Your objective:
According to the accounting policy text, for the year ending on what date does the Company intend to begin being taxed as a real estate investment trust?

The Company has reclassified certain prior period amounts to conform to the current period’s presentation.
 
Income Taxes
 
The Company intends to elect to be taxed as a real estate investment trust (“REIT”), as defined in the Internal Revenue Code, commencing for the year ending December 31, 2017. Accordingly, the Company does not expect to be subject to federal income tax, provided that it continues to qualify as a REIT and distributions to the stockholders equal or exceed REIT taxable income.

Input data:
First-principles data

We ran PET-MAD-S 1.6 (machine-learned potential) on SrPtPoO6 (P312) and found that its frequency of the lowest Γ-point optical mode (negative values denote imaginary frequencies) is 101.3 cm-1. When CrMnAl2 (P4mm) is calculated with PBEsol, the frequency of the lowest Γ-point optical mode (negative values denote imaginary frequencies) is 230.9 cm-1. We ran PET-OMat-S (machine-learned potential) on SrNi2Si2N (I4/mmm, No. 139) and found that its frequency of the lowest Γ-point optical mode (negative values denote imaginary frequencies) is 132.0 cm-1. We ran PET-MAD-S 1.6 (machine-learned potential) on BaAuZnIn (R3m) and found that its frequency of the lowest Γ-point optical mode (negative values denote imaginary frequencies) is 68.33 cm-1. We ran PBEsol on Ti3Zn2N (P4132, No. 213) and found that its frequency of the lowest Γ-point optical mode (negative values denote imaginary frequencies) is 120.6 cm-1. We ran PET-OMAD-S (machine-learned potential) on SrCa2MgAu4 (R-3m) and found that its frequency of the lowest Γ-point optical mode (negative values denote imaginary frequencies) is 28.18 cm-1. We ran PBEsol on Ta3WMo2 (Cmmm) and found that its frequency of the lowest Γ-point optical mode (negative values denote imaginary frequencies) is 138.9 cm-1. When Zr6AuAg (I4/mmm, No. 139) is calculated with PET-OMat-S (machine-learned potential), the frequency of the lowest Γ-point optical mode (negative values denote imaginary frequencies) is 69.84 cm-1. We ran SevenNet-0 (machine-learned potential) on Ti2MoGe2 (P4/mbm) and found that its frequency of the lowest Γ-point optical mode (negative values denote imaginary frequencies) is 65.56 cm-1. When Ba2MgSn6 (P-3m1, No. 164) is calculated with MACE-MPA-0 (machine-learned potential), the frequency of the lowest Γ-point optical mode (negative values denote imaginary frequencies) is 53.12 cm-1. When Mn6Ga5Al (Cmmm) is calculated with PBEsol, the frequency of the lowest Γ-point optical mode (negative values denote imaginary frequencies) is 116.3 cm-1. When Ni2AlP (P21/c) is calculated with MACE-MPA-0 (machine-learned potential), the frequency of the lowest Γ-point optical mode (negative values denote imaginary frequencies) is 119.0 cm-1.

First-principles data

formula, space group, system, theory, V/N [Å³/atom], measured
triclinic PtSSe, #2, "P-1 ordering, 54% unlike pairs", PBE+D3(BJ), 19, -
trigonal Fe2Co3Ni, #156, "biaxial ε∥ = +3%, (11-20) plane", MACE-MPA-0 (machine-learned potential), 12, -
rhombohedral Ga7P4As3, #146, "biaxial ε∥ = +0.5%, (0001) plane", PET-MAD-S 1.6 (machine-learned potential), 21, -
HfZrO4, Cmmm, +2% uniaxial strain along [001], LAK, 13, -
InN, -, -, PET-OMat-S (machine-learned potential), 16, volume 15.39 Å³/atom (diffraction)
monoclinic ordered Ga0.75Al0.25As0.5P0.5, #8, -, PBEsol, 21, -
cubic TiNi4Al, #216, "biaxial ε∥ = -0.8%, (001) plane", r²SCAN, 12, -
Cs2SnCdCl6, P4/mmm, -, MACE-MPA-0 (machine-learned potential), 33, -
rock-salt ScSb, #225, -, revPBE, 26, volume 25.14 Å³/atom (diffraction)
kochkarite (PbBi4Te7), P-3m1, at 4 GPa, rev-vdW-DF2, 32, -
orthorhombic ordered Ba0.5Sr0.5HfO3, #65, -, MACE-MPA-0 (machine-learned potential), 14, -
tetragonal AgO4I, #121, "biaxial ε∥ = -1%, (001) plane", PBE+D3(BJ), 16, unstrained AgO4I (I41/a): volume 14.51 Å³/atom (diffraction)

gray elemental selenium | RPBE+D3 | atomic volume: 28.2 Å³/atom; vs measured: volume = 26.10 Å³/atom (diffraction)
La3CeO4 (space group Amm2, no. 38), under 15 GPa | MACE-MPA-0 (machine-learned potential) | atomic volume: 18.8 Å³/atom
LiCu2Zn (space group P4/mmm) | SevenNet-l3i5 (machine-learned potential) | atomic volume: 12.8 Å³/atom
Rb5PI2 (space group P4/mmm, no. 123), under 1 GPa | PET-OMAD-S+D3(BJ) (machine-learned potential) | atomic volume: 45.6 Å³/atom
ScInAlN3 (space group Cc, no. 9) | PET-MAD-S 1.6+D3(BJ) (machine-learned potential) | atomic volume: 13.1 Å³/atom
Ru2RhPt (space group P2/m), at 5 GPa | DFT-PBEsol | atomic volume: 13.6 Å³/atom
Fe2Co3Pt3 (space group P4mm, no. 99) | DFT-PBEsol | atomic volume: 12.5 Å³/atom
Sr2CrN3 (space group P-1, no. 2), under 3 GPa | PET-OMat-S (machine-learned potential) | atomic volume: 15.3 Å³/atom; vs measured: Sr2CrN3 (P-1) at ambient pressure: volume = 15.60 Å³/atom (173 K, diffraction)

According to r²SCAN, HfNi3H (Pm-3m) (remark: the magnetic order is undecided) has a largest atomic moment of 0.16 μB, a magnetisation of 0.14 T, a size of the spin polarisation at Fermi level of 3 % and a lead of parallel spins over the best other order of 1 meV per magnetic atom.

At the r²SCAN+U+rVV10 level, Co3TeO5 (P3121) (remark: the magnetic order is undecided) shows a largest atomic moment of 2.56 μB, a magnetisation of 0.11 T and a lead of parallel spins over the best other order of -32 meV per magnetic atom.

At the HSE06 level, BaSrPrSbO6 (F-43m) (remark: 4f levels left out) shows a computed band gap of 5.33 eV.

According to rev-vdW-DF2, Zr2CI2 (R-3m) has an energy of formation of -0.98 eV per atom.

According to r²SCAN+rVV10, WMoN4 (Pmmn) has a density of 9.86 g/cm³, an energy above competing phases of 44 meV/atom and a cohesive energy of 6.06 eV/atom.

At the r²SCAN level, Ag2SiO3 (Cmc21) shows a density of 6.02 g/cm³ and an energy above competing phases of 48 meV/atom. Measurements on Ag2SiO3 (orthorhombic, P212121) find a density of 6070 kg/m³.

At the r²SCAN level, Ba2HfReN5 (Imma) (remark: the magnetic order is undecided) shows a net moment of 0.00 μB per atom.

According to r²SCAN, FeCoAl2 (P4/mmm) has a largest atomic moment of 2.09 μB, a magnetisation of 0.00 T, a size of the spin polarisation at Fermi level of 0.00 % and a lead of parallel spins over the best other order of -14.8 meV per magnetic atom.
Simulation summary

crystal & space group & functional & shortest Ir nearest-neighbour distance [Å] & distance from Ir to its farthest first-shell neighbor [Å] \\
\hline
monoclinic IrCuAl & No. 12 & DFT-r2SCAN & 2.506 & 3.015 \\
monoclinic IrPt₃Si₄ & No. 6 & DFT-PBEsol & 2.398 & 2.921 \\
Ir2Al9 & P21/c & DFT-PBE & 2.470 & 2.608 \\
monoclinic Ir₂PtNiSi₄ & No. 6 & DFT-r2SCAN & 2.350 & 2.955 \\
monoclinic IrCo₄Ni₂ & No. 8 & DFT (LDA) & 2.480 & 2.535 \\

Result for this task:
December 31, 2017